As I watch the world around me, I am reminded of last week’s lesson on self-control. Sadly, in this case it is the lack of it that I am reminded of. History shows us that this is not unusual with mankind, including God’s own people. In Exodus 32, because they were impatient waiting for Moses return from the mountain, they asked, “Come, make us gods that shall go before us…” (v1). Controlling, or as the Latin word brought out, the virtue of one who masters his desires and passions, is not as easy as it sounds for any of us. Our subject today is something that I believe is intended to go hand-n-hand with self-control. Some may even suggest that it is the same as it. It is this idea of self-discipline.

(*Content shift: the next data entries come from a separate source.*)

First-principles data

AlB₅N₆ in #156, (0001) plane strained biaxially by +0.75% by r²SCAN → atomic volume 6.7 Å3/atom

First-principles data

formula	space group	system	theory	computed band gap [eV]
TlAuBr4	C2/m	freestanding sheet, 3 monolayers	HSE	1.57
Mg3Y2Au4	P-3m1	(0001) surface, 9.5 Å film	HSE	0.00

| Formula | Symmetry | Functional | Remark | Energy of mixing from HfZrCo2Zn and HfZrCo2Cd in the Imm2 structure [meV/atom] |
|---|---|---|---|---|
| Hf2Zr2Co4ZnCd | C2, #5 | LAK | doubtful: it includes the strain energy of another functional's geometry | 1.069 |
Calculated properties

| Formula | Symmetry | Case | Method | Calculated bandgap [eV] |
|---|---|---|---|---|
| Mg2Cd2HgTe5 | Imm2 | (100) in-plane biaxial strain of +0.8% | DFT-r2SCAN | 1.38 |
| LaScCu2O2Te2 | P4mm | fixed YScCu2O2Te2 cell | DFT-HSE06 | 1.24 |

Simulation summary

PBEsol gives the Ir2Si-terminated MnP-type IrSi(101) / 2.4 O atoms per nm² / Ir2Si-terminated MnP-type IrSi(101) junction (stacking from bottom to top, close-packed rows parallel, leads aligned) (remark: the same calculation in r2SCAN missed its lab check; an idealized interface; the parted faces rebuild) a work of separation at the weakest cut of 3.48 J/m2. PBEsol gives the (411) twin boundary in rutile TiO2 (remark: not checked against measurements; may depend on the cell's size; a lower structure may exist; the cut leaves faces that lie above the crystal's plain ones; the boundary is a wide layer) a separation energy of 1.35 J/m2.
Simulation summary

Formula	Space group	Method	Bulk modulus [GPa]
W3Al4	I4/mmm, #139	SevenNet-0 (machine-learned potential)	135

DFT results

MgO, N dopant on an O site, charge +2, spin 1/2, about C2v symmetry, nucleus: Mg with 5 O at 2.01 to 2.11 Å and 1 N at 2.33 Å, 2.33 Å from the atom with the most spin, mean of 2 alike
functional: r2SCAN on HSE06 geometries
remark: this charge is never the stable one; the isotropic part lacks core polarization
²⁵Mg isotropic hyperfine coupling constant: -0.26 MHz
anisotropic ²⁵Mg hyperfine coupling constant b (A∥ = a + 2b): -0.97 MHz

Computed values

BaTiO3 (space group C2/c) was studied in r2SCAN, where its non-SOC r2SCAN band gap equals 4.59 eV. Measurements on BaTiO3 (P4mm) find a band gap of 3.3 eV.

Within r2SCAN+U shifted to the HSE06 gap, Fe2Cr3O12 (space group P-1) is found to have a direct optical absorption onset E_onset at 1 μm⁻¹ of 3.19 eV, a computed E_onset − Eg of 0.06 eV, a direct optical absorption onset E_onset at 10 μm⁻¹ of 3.35 eV, a 589 nm absorption coefficient due to k-conserving transitions of 0.00 per μm and an ideal solar conversion efficiency of a 0.5 micron thick PV cell without phonon-assisted absorption of 2.9 %.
compound; space group; method; average distance between P and its 4 nearest neighbours [Å]; average distance between Sb and its 4 nearest neighbours [Å]
In8SbPAs6; Cm, #8; DFT (r2SCAN); 2.594; 2.776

Calculated properties

## BaAg2SnS2Se2 (C2, monoclinic)
r2SCAN+SOC results
remark: doubtful: it includes the strain energy of another functional's geometry
energy of formation: -0.90 eV/atom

For God did not give us a spirit of timidity, but a spirit of power, of love and of self-discipline.
2nd Timothy 1:7, NIV
There it is, right? Well, your translation may use the word, but it is from the same Greek word translated self-control in Galatians 5:22 (NKJV) and soberly in Titus 2:12 (NKJV). So, is there a difference? Principally speaking, I believe there is and let me explain. Remember the definition of self-control mentioned above. One person explains it as the effort of “removing or managing things that make you ineffective.” Paul exhorted the church in Ephesus saying, “You were taught to leave your old self — to stop living the evil way you lived before. That old self becomes worse, because people are fooled by the evil things they want to do” (Ephesians 4:22, NCV). He would exhort the church in Colosse in a similar manner, “But now also put these things out of your life: anger, bad temper, doing or saying things to hurt others, and using evil words when you talk” (Colossians 3:8, NCV). All these things, and the list is longer for sure, are bits and pieces of our carnal man that need management to keep them from making us ineffective. This is the role of self-control.
But like anything else, there is more to it than simply getting rid of things. As someone has told me before, “That is only half the battle.” Here is the other half, and it is called self-discipline. Self-control involves the keeping away or taking away while self-discipline is just the opposite, or as one person says, it is the “adding things to get better.” Let’s go back to what Paul said to the churches in Ephesus and Colosse. He exhorts them to “be renewed in the spirit of your mind, and that you put on the new man which was created according to God, in true righteousness and holiness” (Ephesians 4:23-24). To the church in Colosse he writes, “Therefore, as the elect of God, holy and beloved, put on” (Colossians 3:12) these qualities that reveal who you really are in Christ. If I understand it correctly, self-discipline is the intentional activity in a Christian’s life to promote the development of Christ likeness which will “help you to be useful and productive in your knowledge of our Lord Jesus Christ” (2nd Peter 1:8). As I write these thoughts, I am once again reminded of this quote, “The new life is now theirs, yet they are to actualize it – not to gain it but because they already have it.” We seek to have self-disciplined lives because we have life in Christ!
So, why is it so important to me to try and understand the difference between self-control and self-discipline? In so many areas of my life, I agonize in trying to rid myself of unwanted behavior (self-control). Yet, often times I do not work as hard in trying to replace it with something healthy (self-discipline). Could this be the reason, at least in part, why we struggle with the old man so much? Something to think about. For I believe both self-control and self-discipline are intended to go hand-n-hand. As one person writes, “In order to live a set apart life, we need self-control and self-discipline…Self-discipline is the habit and self-control the good choices we make to realize this plan in our lives.” To the glory of God, let us live such lives. Have a blessed day in Christ.